While it may have sharpened her process, Green kept faithful to her concept for the pieces. “For me, I didn’t change much since those original rehearsals,” Green said, “but things definitely got fine tuned and tweaked and cleaned up. Even from last night to tonight, it’s a completely different show, if you were paying a lot of attention,” Green joked with the audience.
“A lot of audiences only encounter dance once it is polished and fully packaged for performance,” explained Topazio, “but the actual rehearsal room is where so many of the most interesting questions, risks, failures, discoveries, and collaborations happen.” She added that, “concert dance can sometimes feel mysterious or inaccessible because people only see the final result, so Incubator was created in part to open that door.”
Going forward, Topazio said Rosin Box will continue to scale the company and find it a “forever home” with a studio-theatre. Already, the reputation of the company is growing, as evidenced by its ability to attract dancers from across the country with its 37 week contract, a relatively luxurious amount of work weeks in the San Diego dance scene. Topazio also hopes that the company will tour and develop immersive works that can distinguish the company. “While there is immersive theatre, there really is not much in the way of immersive dance,” says Topazio.

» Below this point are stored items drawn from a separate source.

First-principles data

## NiPtGa2 (C2/m, No. 12)
r²SCAN results
C_abs/V of a small sphere in water (400–700 nm): 19 μm²/μm³
C_abs/V of a small sphere in water (700–1350 nm): 6.5 μm²/μm³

| compound | space group | case | expt. | theory | remark | result |
|---|---|---|---|---|---|---|
| huanzalaite (MgWO₄) | - | Zn_W, 1 in 4 | - | DD-r2SCANH | - | calculated electronic gap between occupied and empty levels 2.598 eV; total spin moment per cell 4 Bohr magnetons; largest atomic spin magnetic moment 0.869 Bohr magnetons |
| cuprite (Cu₂O) | - | - | a = 4.27 Å | r2SCAN meta-GGA | - | length of lattice vector a 4.246 Å |
| monoclinic Ti₁₀NiSnSb₄ | #5 | Ti_Sb[0], 32-atom cell | - | r2SCAN meta-GGA | - | average displacement of first-nearest-neighbor atoms away from the defect site -0.077 Å; maximum host-atom displacement Δr_max 0.245 Å |
| orthorhombic ScTaCo₂Bi₂ | #31 | - | - | HSE06 hybrid DFT | - | length of lattice vector a 4.290 Å; b 8.584 Å; lattice parameter c 6.075 Å; theoretical density 11.31 g/cm³; average nearest-neighbor distance ⟨dNN⟩ 2.531 Å; separation of the closest pair of atoms 2.404 Å |
| monoclinic Hf₄Nb₂C₃N₃ | #10 | v_Hf[0] (site 1 of 2), 24-atom cell | - | r2SCAN meta-GGA | - | average displacement of first-nearest-neighbor atoms away from the defect site 0.094 Å; maximum host-atom displacement Δr_max 0.120 Å |
| rhombohedral Ti₄Co₃ | #148 | Sc_Ti (next to 7 Co and 7 Ti), 1 in 16 | - | DFT (PBEsol) | - | DOS within ~0.4 eV of EF 1.153 states/eV per atom; spin polarization ratio near the Fermi energy 6.68 %; total spin moment per cell 4.673 Bohr magnetons; largest atomic spin magnetic moment 0.496 Bohr magnetons |
| orthorhombic TaMoS₃Se | #26 | - | - | rVV10 | - | calculated bandgap energy 0.0 eV |
| Rb2LiRhH6 | P-3m1 | (11-20) surface, 8.9 Å film | - | DFT-LDA | - | CBM depth below vacuum 2.3 eV |
| roterbärite (CuPdBiSe₃) | - | (0 1 0)-oriented surface, 7.9 Å film | - | HSE12 | - | calculated lowest direct band-gap energy E_dir 1.200 eV |
| hexagonal CaPtGa(11-20) surface | #187 | 10.7 Å film | - | r2SCAN+SOC | doubtful: it includes the strain energy of another functional's geometry | surface energy per unit area 1.1 J/m2 |
| monoclinic ScO₂(0 1 0) surface | #12 | 8.4 Å film | - | DFT (PBEsol) | - | surface energy per unit area 1.5 J/m2 |
| C54 TiSi₂ | #70 | Mg_Ti, 12.5% Mg | - | r2SCAN meta-GGA | - | DOS within ~0.4 eV of EF 0.343 states/eV per atom |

Calculated properties

According to the study of adsorption in HSE06 (starting from r2SCAN's structures), the A-La2O3 (01-11) surface has an adsorption energy E_ads of F at the HSE06 level of 0.53 eV.

According to the study of adsorption in HSE06 (starting from r2SCAN's structures), the BaCaO6Zr2 (100) surface (space group #44) has an adsorption energy E_ads of F at the HSE06 level of 0.44 eV.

This accounts for the continuing focus on dance films and smaller venues. “We want to get away from the proscenium stage,” Topazio said, “holding the audience where they are. We really want people to step inside.” The company seems intent on breaking the barrier between the dancer and the artist, even at the point of performance. Case in point, in the intermediate periods between each piece, the dancers would come onstage and sit around in their bare feet. In full view of the audience, they chatted as they put on their pointe shoes, despite there being a curtain that would otherwise have been drawn. If this takes away from the general mystique of the theatre going experience, this appears intended to be a feature and not a bug.
The next season will carry challenges however, given that San Diego is cutting nearly all funding for the arts in its newest budget. Rosin Box stands to lose about $50,000 through an Organizational Support Program (OSP) grant that it received from the city, which supported operational expenses such as artist salaries, support staff, and education and outreach. “It’s just upsetting and disheartening in general that anyone would zero out funding for arts and culture,” said Topazio.
“This whole year has been about managing risk and having a few plans for how things go, because if you zoom out the bigger picture, on the federal level, on the state level, the economy isn’t doing great, and funding is a little scary. It’s gonna be a little bumpy ride but that’s how it kind of is for everyone right now.”